Because of that, she wants the local level more involved in the decision-making and regional programming of EU funds.

And the European Parliament agrees, noting that more than 70 percent of Europeans live in urban areas.

In a non-binding resolution passed in early July, MEPs backed the idea of creating a legal basis to allow cities to get more formally involved in EU decision-making.

One of the concepts coming out of the resolution would also require a European commissioner to take political charge of setting up a 'one-stop shop' for urban areas to obtain easier access to EU funds.

Stefano Bonaccini, who presides over the Council of European Municipalities and Regions, described the MEP's position as a major victory.

"By their very nature, mayors and local councillors are in a unique position to understand citizens' needs and make EU legislation rooted in reality," he said in a press statement.

Yet that idea has been around since 2001.

Fifteen years later, the EU put together an EU Urban Agenda that created a governance model allowing member states, the European Commission, the European Parliament, and local governments to review existing legislation.

Poland

But those battles have yet to produce some of the desired victories sought after at ground level. Take Poland, for example.

"More than once before, the Polish government has talked about 'decentralisation' while carrying out 'centralisation'," Olgierd Geblewicz, the marshal for the West Pomerania region of Poland, told EUobserver, in an emailed statement.

Geblewicz said recent federal ministerial assurances to the contrary need to be set out in a formal decision, and that discussions on post-2020 EU funds have only just started.

"We see a great deal of risks and threats going forward, not only in terms of the future financial framework, which will weaken cohesion policy, but also in terms of how funds are spent," he said.

Poland currently has 16 regional operation programmes - yet 15 member states have no regional programmes at all.

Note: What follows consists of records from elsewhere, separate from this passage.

| crystal | symmetry | case | method | remark | result |
|---|---|---|---|---|---|
| MgIn2S3 | P-3m1, No. 164 | - | PBEsol+SOC | - | D(E) averaged from about 0.2 eV below to about 0.2 eV above EF 0.373 states/eV per atom |
| Y2Hg2In | P4/mbm | - | WC | - | D(E) averaged from about 0.2 eV below to about 0.2 eV above EF 0.634 states/eV per atom |
| CuCdAlO3 | Cm | - | revTPSS | - | D(E) averaged from about 0.2 eV below to about 0.2 eV above EF 0.288 states/eV per atom |
| MgInN | P4/nmm, No. 129 | - | r2SCAN+rVV10 | - | D(E) averaged from about 0.2 eV below to about 0.2 eV above EF 0.532 states/eV per atom |
| WPt4 | I4/m | +2.4% biaxial strain in the (110) plane | rSCAN | - | D(E) averaged from about 0.2 eV below to about 0.2 eV above EF 0.817 states/eV per atom |
| ZrFeCo4 | F-43m, No. 216 | - | GAM | - | D(E) averaged from about 0.2 eV below to about 0.2 eV above EF 1.095 states/eV per atom; DOS spin polarization near EF -65.49 %; largest atomic spin magnetic moment 2.952 μB |
| Sr2CoGe | R3m, No. 160 | -2% axial strain in the [0001] direction | DFT-PBEsol | - | D(E) averaged from about 0.2 eV below to about 0.2 eV above EF 1.044 states/eV per atom |
| Ti2MoGe6 | C222, No. 21 | (001) plane strained biaxially by -0.5% | DFT-HSE06 | - | D(E) averaged from about 0.2 eV below to about 0.2 eV above EF 0.245 states/eV per atom; elastic strain energy 0.797 meV/atom; average of the two in-plane principal stresses (tension taken as positive) -1.723 GPa |
| T′-phase lanthanum cuprate | - | - | DFT-PBEsol | - | D(E) averaged from about 0.2 eV below to about 0.2 eV above EF 0.119 states/eV per atom |
| Mn2FeGaN | P4/mmm, No. 123 | - | PBEsol+SOC | - | D(E) averaged from about 0.2 eV below to about 0.2 eV above EF 1.204 states/eV per atom; largest atomic spin magnetic moment 2.700 μB; maximum absolute local orbital moment 0.076 μB |
| As3Te2S2 | C2/m, No. 12 | - | DFT-r2SCAN | - | D(E) averaged from about 0.2 eV below to about 0.2 eV above EF 0.382 states/eV per atom |
| BaAuP | P-6m2 | - | DFT-r2SCAN | - | D(E) averaged from about 0.2 eV below to about 0.2 eV above EF 0.080 states/eV per atom |
| TlFeSe2 | C2/m, No. 12 | -3% axial strain in the [010] direction | v2-sregTM | not the ground state; doubtful | D(E) averaged from about 0.2 eV below to about 0.2 eV above EF 0.768 states/eV per atom |
| PtAlIn | P4/nmm | +0.75% uniaxial strain along [100] | rev-vdW-DF2 | - | D(E) averaged from about 0.2 eV below to about 0.2 eV above EF 0.392 states/eV per atom; elastic strain energy 0.394 meV/atom; stress along the uniaxial loading direction (positive for tension) 0.714 GPa |
| ScPd3B | Pm-3m, No. 221 | keeping the LaPd3B lattice | HISS | - | D(E) averaged from about 0.2 eV below to about 0.2 eV above EF 0.495 states/eV per atom; arithmetic mean of the Voigt and Reuss shear moduli 7.60 GPa; E_Hill 22.12 GPa; elastic stiffness coefficient c11 128.6 GPa; elastic stiffness coefficient c12 57.55 GPa; elastic stiffness coefficient c44 0.44 GPa |
| Ti2V2C3 | C2/m, No. 12 | (001) plane strained biaxially by -2.25% | DFT-r2SCAN | - | D(E) averaged from about 0.2 eV below to about 0.2 eV above EF 0.391 states/eV per atom; elastic strain energy 17.36 meV/atom; average of the two in-plane principal stresses (tension taken as positive) -11.61 GPa |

Regions still manage a large part of the EU money that is poured into some 540 programmes. This accounts for one third of the total allocation.

Of that, more than two-thirds of regional programmes are concentrated in Germany, Spain, France and Italy. These four EU states alone represent some 56 percent of the total population of the EU-27.

The European commission wants to set aside some €373bn for its cohesion policy post-2020. Its broad aim is to reduce the gap in low-income and low-growth regions.

The commission says the policy is designed for all regions, and has a more 'tailored' approach (with money geared towards less-developed regions, transition regions, and more-developed regions.)

The less developed the region, the greater flexibility in terms of spending, whereas more developed regions will need to focus on areas like innovation and climate change.

The commission has also promised to cut red tape and make life easier by creating a single rulebook for the various EU funds.

While such moves appear welcomed, there are some concerns among regional authorities that the big political compass remains centralised.

The 'European Semester'

Among them is the European Semester, a roadmap that guides EU-level economic and fiscal policy objectives in six-month cycles.

The commission wants to use country-specific recommendations drawn up under the European Semester to serve as a guide when it comes to programming the funds and the design of cohesion policy programmes.

It means the European Semester would be used as a tool to coordinate macroeconomic policies, in what some critics say is divorced from the everyday realities of people at the local level.

"The European Semester is not attentive to the living conditions of people on the ground, it is designed to deliver stability," conceded one EU official.

It also means that if an EU state fails to control its national budget deficit, then the European Commission can request the funds be suspended.

To help guide EU states, the EU commission in its proposal then shuffled money away from Cohesion Policy to create a new 'Reform Support Programme' worth some €25bn.

The programme rewards EU states that carry out country-specific recommendations made at the EU level, as an incentive not to risk funding cuts that affect people on the ground.